**ASSIGNMENT**:
Decide whether each statement below agrees with the forum thread on loading Hacker News data into ClickHouse. Reply yes or no to each and quote the deciding words of the thread exactly.
1. Downloading the data and filling the table is finished within a few minutes.
2. The new feature flag had been disabled on the playground service.
3. The error reported by strooper involves a connection that timed out.

**DOCUMENT PASSAGE**:
Very nice. Since Hn data spawns so many such fun projects, there should be a mon...

zX41ZdbW · on May 9, 2024

It is very easy to get this dataset directly from HN API. Let me just post it here:

Table definition:

    CREATE TABLE hackernews_history
    (
        update_time DateTime DEFAULT now(),
        id UInt32,
        deleted UInt8,
        type Enum('story' = 1, 'comment' = 2, 'poll' = 3, 'pollopt' = 4, 'job' = 5),
        by LowCardinality(String),
        time DateTime,
        text String,
        dead UInt8,
        parent UInt32,
        poll UInt32,
        kids Array(UInt32),
        url String,
        score Int32,
        title String,
        parts Array(UInt32),
        descendants Int32
    )
    ENGINE = MergeTree(update_time) ORDER BY id;

A shell script:

    BATCH_SIZE=1000

    TWEAKS="--optimize_trivial_insert_select 0 --http_skip_not_found_url_for_globs 1 --http_make_head_request 0 --engine_url_skip_empty_files 1 --http_max_tries 10 --max_download_threads 1 --max_threads $BATCH_SIZE"

    rm -f maxitem.json
    wget --no-verbose https://hacker-news.firebaseio.com/v0/maxitem.json

    clickhouse-local --query "
        SELECT arrayStringConcat(groupArray(number), ',') FROM numbers(1, $(cat maxitem.json))
        GROUP BY number DIV ${BATCH_SIZE} ORDER BY any(number) DESC" |
    while read ITEMS
    do
        echo $ITEMS
        clickhouse-client $TWEAKS --query "
            INSERT INTO hackernews_history SELECT * FROM url('https://hacker-news.firebaseio.com/v0/item/{$ITEMS}.json')"
    done

It takes a few hours to download the data and fill the table.

tarasglek · on May 11, 2024

May I hijack this thread for a related q. I love the public up-to-date hn dataset.

I saw recursive cte blog post..but this doesn't seem to work your hn dataset

https://play.clickhouse.com/play?user=play#V0lUSCBSRUNVUlNJV...

Are recursive ctes disabled on this instance or am i doing something wrong?

zX41ZdbW · on May 14, 2024

Done, and now it works perfectly.

tarasglek · on May 15, 2024

what was broken?

zX41ZdbW · on May 12, 2024

This is unclear to me, I will ask the author.

zX41ZdbW · on May 14, 2024

The reason is trivial - I disabled the new feature flag on the playground service long ago (when it was in development). I will enable it back and send an example.

strooper · on May 10, 2024

While trying the script, I am getting the following error -

<Trace> ReadWriteBufferFromHTTP: Failed to make request to 'https://hacker-news.firebaseio.com/v0/item/40298680.json'. Error: Timeout: connect timed out: 216.239.32.107:443. Failed at try 3/10. Will retry with current backoff wait is 200/10000 ms.

**SOURCE MATERIAL**:
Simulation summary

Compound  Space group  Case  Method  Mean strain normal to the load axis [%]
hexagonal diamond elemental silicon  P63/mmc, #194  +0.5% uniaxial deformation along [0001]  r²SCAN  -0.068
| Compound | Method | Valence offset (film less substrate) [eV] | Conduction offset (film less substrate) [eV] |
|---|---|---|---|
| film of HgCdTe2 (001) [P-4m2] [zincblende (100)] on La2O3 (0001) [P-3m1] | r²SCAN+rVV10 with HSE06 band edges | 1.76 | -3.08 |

**OUTPUT OF THE EXERCISE**:
1. No: "It takes a few hours to download the data and fill the table."
2. Yes: "I disabled the new feature flag on the playground service long ago"
3. Yes: "Error: Timeout: connect timed out: 216.239.32.107:443."